Novel ceramic whisker composites were produced by
hot-isostatic-pressing. The composites were based on a
silicon nitride matrix reinforced with silicon carbide
whiskers. The matrix of silicon nitride showed high strength
and fracture toughness. But the composites showed no
improvements in the bulk mechanical properties when compared
with the matrix. This was mainly due to impurities in the
whisker batch, causing defects and lower fracture toughness.
A new type of silicon carbide material was made
dense using liquid-phase sintering, and its wear behaviour
was established and compared with conventionally solid-state
sintered silicon carbides. The presence of grain boundary
phases was both an advantage and a disadvantage regarding
wear rates. At high wear rates the grain boundary phase
limits the severity, probably due to crack deflection of the
micro-fractures that occur. However, in mild wear the
limited high-temperature properties of the grain boundary
phases can be a disadvantage.
Monolithic
ceramics and composites with similar mechanical and physical
properties to the bulk showed dramatically different wear
behaviour in the tests. A newly developed, more homogeneous
grade of whisker reinforced alumina showed superior wear
resistance to the other monolithic ceramics and composites
that were considered.
A
high-speed abrasive-waterjet test was developed in the work
for wear testing, and was used to investigate the resistance
of ceramics to thermal wear. The wear was caused by thermal
spalling, oxidation, creep and plastic deformation.
Abrasive-waterjet tests were done at low inclination angles,
and newly commercialized machines were used.

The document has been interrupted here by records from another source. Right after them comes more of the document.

Computed values

PET-OMat-S (machine-learned potential) predicts that PtCoNiSi6 in I4mm has a ΔEf of -0.42 eV per atom. r²SCAN+rVV10 predicts that Hf3GeO8 in Pmmm (remark: doubtful: it includes the strain energy of another functional's geometry) has a ΔEf of -3.37 eV per atom.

Calculated properties

| Formula | Symmetry | System | Method | Remark | Result |
|---|---|---|---|---|---|
| substitutional oxygen impurity on a host site 0.8 Å below the stepped (10-15) face of ruthenium | - | O relaxes off the site | BEEF-vdW on rescaled rev-vdW-DF2 geometries | the same calculation in rev-vdW-DF2 missed its lab check on pure metals; metastable, as the impurity lies lower away from the site | substitutional formation energy E$_{f}$ (μ_O from gaseous H$_{2}$O minus H$_{2}$, μ_Ru from bulk solid Ru) 1.27 eV; solute segregation energy (zero at the corresponding site 3.9 Å deep, negative where this site is more stable) -2.44 eV |
| BaRhGe3 | I4mm | r2SCAN structure | PBEsol + Boltzmann transport with a constant relaxation time | the same calculation in r2SCAN missed its lab check on Hall coefficients for a constant mean free path; a component's sign depends on the scattering that is assumed | ordinary R$_{H}$ at 295 K (H ∥ a, low-field limit, negative if electron-like) 2.17 ×10⁻¹⁰ m³/C; 295 K low-field ordinary Hall coefficient (B along c, electrons negative, holes positive) 2.66 ×10⁻¹⁰ m³/C; directional mean of the ordinary Hall coefficient for ω$_{cτ}$ ≪ 1 at 295 K (R$_{H}$ < 0 for electrons) 2.33 ×10⁻¹⁰ m³/C |
| the reaction SiH2OCH(CH3)2* → SiHOCH(CH3)2* + H* on Si-terminated C49-TiSi2(021) (axes a < c < b) | - | - | harmonic transition-state theory on r2SCAN+rVV10//rev-vdW-DF2 | the same calculation in rev-vdW-DF2 missed its lab check on barriers | log₁₀ of the forward rate constant k$_{f}$ (s⁻¹) at 200 °C 7.5; log₁₀ of the forward rate constant k$_{f}$ (s⁻¹) at 300 °C 8.5; log₁₀ of the forward rate constant k$_{f}$ (s⁻¹) at 400 °C 9.1 |
| a shorted capacitor of polar (Pca21) HfO2 (001) between Nb-ended NbN(111) electrodes | - | 8 cation planes thick, rock-salt NbN strained to fit the film, abrupt single-domain model, polarization counted from cubic fluorite | TASK on r2SCAN+rVV10 geometries | not checked against measurements | internal electric field along the film normal (positive along the polarization) 4.0 MV/cm |
| beta-silicon nitride | - | carbon–oxygen complex (C$_{N}$–O$_{N}$), charge 0, on the N site with 3 Si at 1.73 to 1.74 Å and the N site with 3 Si at 1.73 Å, atom: Si with 1 C at 1.71 Å, 2 N at 1.73 Å and 1 O at 1.86 Å, 1.7 Å from the defect | HSE06 ΔSCF on r2SCAN geometries | such values missed their lab check; the frozen core may make Si's shifts 10 to 20% too large | ΔE$_{B}$(Si 2p) relative to the perfect crystal -0.26 eV |
| clean TiN(100) surface | - | reaction MoO2Cl2 → MoO2Cl* + Cl* at a full inhibitor layer of butylphosphonic acid (bound by BuPO3H2 → PC4H10O3* + ½ H2; 5.6 per nm²), less one molecule per cell,, 1.78 nm² cell | rev-vdW-DF2//r2SCAN+rVV10 | not checked against measurements | transition-state level, with the zero of energy at the separated reactants 0.60 eV; ΔE$_{TS}$ = E$_{TS}$(with inhibitor) − E$_{TS}$(without inhibitor), best site on each surface 3.85 eV; adsorbed-product state energy with respect to the isolated reactants 0.19 eV |
| diamond cubic silicon | - | substitutional titanium dopant, charge -1, spin 1/2, about D2d symmetry, nucleus: Si with 3 Si at 2.33 to 2.34 Å and 1 Ti at 2.50 Å, 2.5 Å from the atom with the most spin, mean of 4 alike | HSE06 | sensitive to the k-mesh; the isotropic part lacks core polarization | smallest-magnitude principal value of the ²⁹Si hyperfine tensor 33.9 MHz; median-magnitude eigenvalue of A(²⁹Si) 34.7 MHz; ²⁹Si A-tensor eigenvalue of greatest magnitude 38.8 MHz |
| amorphous InGaZnO$_{4}$ quenched at 3 K/ps | - | In atom (with a share of the trapped electrons; neighbours O at 2.08, 2.26, 2.27 and 2.49 Å; nearest metal Ga at 2.61 Å; 1.78 Å from the defect) at an O vacancy (charge 0; the missing O was bonded to 1 In, 1 Ga and 1 Zn; nearest metals Ga at 1.5 Å, Zn at 1.8 Å, In at 1.8 Å, In at 3.4 Å and Zn at 3.4 Å) | HSE06 on r2SCAN geometries | such values missed their lab check, which had only other elements; a learned potential made the glass | ¹¹⁵In C_Q -436 MHz; electric field gradient asymmetry parameter 0.66 |
| loss of NH$_{3}$ from gas-phase SiF(NH$_{3}$)⁺ to form SiF⁺ | - | - | ωB97M-V//ωB97X-D3(BJ) | not checked against measurements | dissociation energy D_0 2.12 eV |
| clean (001) surface of germanium with 2×1 periodicity | - | reaction SiHCl3(g) → SiCl3* + H* (dissociative adsorption) at neighbouring atoms of two dimers in one row (bare Ge and bare Ge), 2.56 nm² cell | transition-state theory on RPBE//r2SCAN+rVV10 | r2SCAN+rVV10 missed its lab check on barriers | log10 r (r in s⁻¹ per free site), from the gas phase at 1 Torr and 300 °C -5.7; log10 r (r in s⁻¹ per free site), from the gas phase at 1 Torr and 400 °C -4.6; log10 r (r in s⁻¹ per free site), from the gas phase at 1 Torr and 500 °C -3.9 |
| alpha-quartz silica | - | hafnium–vacancy complex (Hf$_{Si}$–Va$_{O}$), charge -1, spin 1/2, about C1 symmetry, nucleus: Hf with 3 O at 1.96 to 1.97 Å and 1 Si at 2.62 Å, part of the defect and with the most spin | HSE06 | hardly checked against measurements for such a metal; a lower, rearranged state exists; the orbital term is left out, and may be large; the isotropic part lacks core polarization | smallest-magnitude principal value of the ¹⁷⁷Hf hyperfine tensor -9.03 MHz; hafnium-177 hyperfine interaction tensor eigenvalue with the middle absolute value 23.4 MHz; ¹⁷⁷Hf HFC principal value A$_{ii}$ (greatest in magnitude) 65.7 MHz |
| gaseous WF2Cl3⁻ | - | triplet, anion of: trichlorodifluorotungsten | PBE0-D3(BJ)//ωB97X-D3(BJ) | the singlet is spin-contaminated, so the true gap is probably about twice this | E(singlet) − E(triplet) 0.30 eV |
[r2SCAN+rVV10] Y8InSb3Te4 (R-3m): nearest neighbours (Y–In) = 3.00 Å, nearest neighbours (Y–Sb) = 3.04 Å, nearest neighbours (Y–Te) = 3.13 Å
[r2SCAN+SOC] CdPt(PO4)2 (C2/m, monoclinic): r2SCAN gap with the coupling = 2.01 eV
The (10-11) face of ordered ScPt2Ga0.5Al0.5 (P-3m1) (terminated by half a plane of Al over Sc) was studied in r²SCAN, where its surface energy equals 1.65 J/m2. The (211) face of MgIn2S4 (Fd-3m) (terminated by half a plane of In2S4 over S) was studied in r²SCAN, where its surface energy equals 0.63 J/m2. Within r2SCAN+rVV10, the (110) face of CaCl2 (P42/mnm) (terminated by Cl over Ca2Cl2) is found to have a surface energy of 0.36 J/m2. The (100) face of CoIrP (F-43m) (terminated by half a plane of P over CoIr) was studied in r²SCAN, where its surface energy equals 2.20 J/m2.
First-principles data

GaAuGeSe$_{4}$ (I$\bar{4}$, tetragonal) by PBE => mean atomic volume 25.9 Å³ per atom
2H-AlAuO$_{2}$ (P6$_{3}$/mmc, hexagonal), Cd$_\text{Al}$ center, 1 out of 8 by PBE => lattice parameter along the a axis 3.003 Å, ⟨d$_{NN}$⟩ (dopant site, 6-fold coordination) 2.182 Å, relative change in mean atomic volume 3.647 %
Ti$_{3}$SrBa$_{2}$O$_{9}$ (P$\bar{3}$m1, trigonal) by SevenNet-0 (machine-learned potential) => VRH shear modulus G 97.84 GPa, E$_{VRH}$ 244.2 GPa, largest normal-mode wavenumber at the simulation cell's Brillouin-zone center 730.8 1/cm, VRH Poisson's ratio 0.248, speed of sound (longitudinal, polycrystalline) 7.223 km s⁻¹, aggregate shear-wave velocity V$_{S}$ 4.181 km s⁻¹
CuPt-ordered GaInP$_{2}$ (R3m, rhombohedral) by SevenNet-l3i5 (machine-learned potential) => elastic constant C$_{44}$ 32.26 GPa, VRH Poisson's ratio 0.249, speed of sound (longitudinal, polycrystalline) 4.925 km s⁻¹, aggregate shear-wave velocity V$_{S}$ 2.846 km s⁻¹, θ$_{D}$ from elastic constants 328.1 K
GeSi2N4 (P21/m), (010) surface, 6.0 Å film by HSE06@PBE => VBM depth below vacuum 7.03 eV
(010)-oriented HfO$_{2}$ surface (P2$_{1}$2$_{1}$2, orthorhombic), d$_{slab}$ = 5.1 Å by HSE06@PBE => calculated bandgap energy 3.55 eV [measured: bulk HfO2 (phase not stated): band gap = 5.9 eV]
Ag$_{3}$Cu$_{2}$Mg$_{3}$ (C222, orthorhombic) by EAM (force field) (remark: doubtful: it relaxed to a cell whose proportions differ from the given one's by over 8%) => mean atomic volume 17.7 Å³ per atom
(11$\bar{2}$0)-oriented GaInN$_{2}$ surface (P3m1, trigonal), d$_{slab}$ = 8.4 Å by PET-MAD-S 1.6+D3(BJ) (machine-learned potential) => surface energy per unit area 1.62 J/m²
Compound; System; Theory; Remark; ¹⁷O quadrupolar coupling constant C_Q [MHz]
a-InGaZnO4 model prepared by cooling at 270 K/ps; "O atom (bonded to 1 In and 3 Zn; 2.90 Å from the defect) at interstitial H (charge -1; as H on metal; nearest metals Zn at 1.7 Å, In at 1.9 Å, Zn at 2.6 Å, Ga at 2.8 Å and Ga at 3.0 Å)"; HSE06 on r²SCAN geometries; "such values missed their lab check; a learned potential made the glass; usually not the lowest form at this charge"; -2.37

Calculated properties

DFT-r2SCAN run on orthorhombic SrHfCu₁₀ intermetallic [Pmmm] finished: NN Cu–Cu separation = 2.40 Å, dNN(Hf–Cu) = 2.75 Å, dNN(Sr–Cu) = 2.97 Å
r2SCAN+rVV10 run on rhombohedral AcHI [R3̄m] finished: dNN(Ac–H) = 2.52 Å, dNN(Ac–I) = 3.36 Å
r2SCAN+U run on monoclinic CoPO₄ [P2₁/c] finished: dNN(P–O) = 1.53 Å, dNN(Co–O) = 1.81 Å
DFT-r2SCAN run on tetragonal Sc₄FeCo₃ intermetallic [I4/mmm] finished: dNN(Sc–Co) = 2.71 Å, dNN(Sc–Fe) = 2.76 Å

First-principles data

With r2SCAN+rVV10, we obtain for SrCuInS3 (#63) a net spin moment of 0.00 Bohr magnetons per atom.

Calculated properties

- zirconium aluminum carbide Zr10Al9C16 (space group P63/mmc): r²SCAN, with independent particles film k at 248 nm 1.59, film n at 248 nm 2.78
- Pd2Pt intermetallic (space group P-3m1), (0001) face: r²SCAN+rVV10 surface energy 2.0 J/m^2
- Cs2Mo4O13 (space group R3): r²SCAN+U total magnetic moment per atom 0.0 Bohr magnetons per atom
- PrNdTe2 (space group P-3m1): r²SCAN+rVV10 mass density 6.87 g cm⁻³, formation energy with respect to competing phases 32 meV atom⁻¹, density of states at the Fermi level 0.61 per eV per atom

Formula	Symmetry	measured	Method	Bulk modulus [GPa]
CuPd3Ca2Ge4	P-4m2	-	r2SCAN	96
TaZr2C2	C2/c	-	r2SCAN	190
NiBa4O6	R-3c	-	r2SCAN+U	81
MgNiPdIn	F-43m	-	r2SCAN	122
RbAlAs2O7	P-1	-	r2SCAN	61
Pd9TaSc2	P4/mmm	-	r2SCAN	178
Sc7Ga3N2	Cmmm	-	r2SCAN	102
InP3	R-3m	-	r2SCAN	59
AuBaF4	I4/mcm	-	r2SCAN	57
RhCoGe	P4/nmm	-	r2SCAN	197
La3Sb2Se	Immm	-	r2SCAN+rVV10	62
TmPtSi	Pnma	-	r2SCAN	149
PtMgBiO6	P42nm	-	r2SCAN	167
MgAsSe3	R-3	-	r2SCAN+rVV10	28
Ca2Ga	P-62m	-	r2SCAN	32
InYSr2Te5	Cmc21	-	r2SCAN+rVV10	35
Fe2TmGe2	I4/mmm	-	r2SCAN	117
AcH2	Fm-3m	-	r2SCAN	56
BiY2	P4/nmm	-	r2SCAN+rVV10	60
AlRh2Ca2	C2/c	-	r2SCAN	78
Au3Ti	Pmmn	-	r2SCAN	160
BaSr14Ca	P4/mmm	-	r2SCAN	10
petzite (AuAg3Te2)	-	bulk modulus = 52 GPa (cubic petzite, powder, high-pressure XRD)	r2SCAN	46
CsOH·2H2O	Pca21	-	r2SCAN	22
C14H12Cl6Si2	P-1	-	r2SCAN+rVV10	10
Pt6Y2Ge	P-3m1	-	r2SCAN	177
HfSiTe4	Cmc21	-	r2SCAN+rVV10	30
Rh3HfB	Pm-3m	-	r2SCAN	243
WMoSe4	P-3m1	-	r2SCAN+rVV10	51
AlGa2AgSc4	R-3m	-	r2SCAN	85
YB	Pnma	-	r2SCAN	84
Ga2Sc2La	I4/mmm	-	r2SCAN	66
rhombohedral Ca2Mg2Cu in R-3m, #166 | SevenNet-0 (machine-learned potential) | frequency of the lowest Γ-point optical mode (negative values denote imaginary frequencies): 69.68 cm^-1
monoclinic LaAu3Ge in Cm, #8 | GGA-PBEsol | frequency of the lowest Γ-point optical mode (negative values denote imaginary frequencies): 38.74 cm^-1
trigonal LaMnSbO6 in P312, #149 | SevenNet-l3i5 (machine-learned potential) | frequency of the lowest Γ-point optical mode (negative values denote imaginary frequencies): 98.05 cm^-1
tetragonal MgLaPdSi2 in I-4m2, #119 | GGA-PBEsol | frequency of the lowest Γ-point optical mode (negative values denote imaginary frequencies): 116.2 cm^-1
TlMnAsI6 in P312 | PET-OMat-S (machine-learned potential) | frequency of the lowest Γ-point optical mode (negative values denote imaginary frequencies): 22.66 cm^-1
orthorhombic Ag7Cu in Cmmm, #65 | EAM (force field) | frequency of the lowest Γ-point optical mode (negative values denote imaginary frequencies): 64.95 cm^-1
tetragonal Na3GaI4 in I4/mmm, #139 | MACE-MPA-0 (machine-learned potential) | frequency of the lowest Γ-point optical mode (negative values denote imaginary frequencies): 34.18 cm^-1
monoclinic Ag2Cu3Al in P2/m, #10 | MACE-MPA-0 (machine-learned potential) | frequency of the lowest Γ-point optical mode (negative values denote imaginary frequencies): 55.19 cm^-1
MgAgCl3 in P-31m | GGA-PBEsol | frequency of the lowest Γ-point optical mode (negative values denote imaginary frequencies): 32.23 cm^-1
orthorhombic Ba2AuCu in Amm2, #38 | PET-OMat-S (machine-learned potential) | frequency of the lowest Γ-point optical mode (negative values denote imaginary frequencies): 58.72 cm^-1
hexagonal Sr2Au2PAs in P-6m2, #187 | MACE-MPA-0 (machine-learned potential) | frequency of the lowest Γ-point optical mode (negative values denote imaginary frequencies): 53.27 cm^-1
orthorhombic Hg4ZnSe4Te in Imm2, #44 | Stillinger-Weber (force field) | frequency of the lowest Γ-point optical mode (negative values denote imaginary frequencies): 35.82 cm^-1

The tests
highlighted the influence of thermal wear in the mixing
nozzle for the abrasive and the waterjet, and the thermal
mechanisms present while machining engineering ceramics. It
was previously not known that an abrasive waterjet creates a
thermal zone when machining ceramics at the wear front and
in the mixing nozzles. The temperatures reached in the wear
zone of the test specimens were at least 1280°
C for the garnet abrasive, and 2050°
C for the alumina abrasive.
In
scratch testing with diamond tips the presence of four
different wear regimes was established for ceramics. On the
tested materials a transition was seen from entirely ductile
deformation at low loads, towards catastrophic brittle
fractures at high loads. In scratch testing some materials,
such as a hot-isostatic-pressed silicon nitride composite,
showed much higher resistance to the initiation of brittle
fracture.
Ceramic
composites reinforced with long fibres were studied to rank
their sensitivity to particle impact. The test showed that
composites with silicon carbide spheres on the surface were
more resistant to the impact of abrasive particles. The
spheres were present from the manufacturing process
(chemical vapour infiltration).
A
study of thrust bearings was performed to compare all-steel
bearings with hybrid ones. The hybrid bearing was of the
same type as the all-steel one except the balls were of
silicon nitride. The influence of contaminants in the
bearings was investigated for fairly soft micron-sized (0.1
5 µm titania) and macro-sized (75– 100 µm quartz)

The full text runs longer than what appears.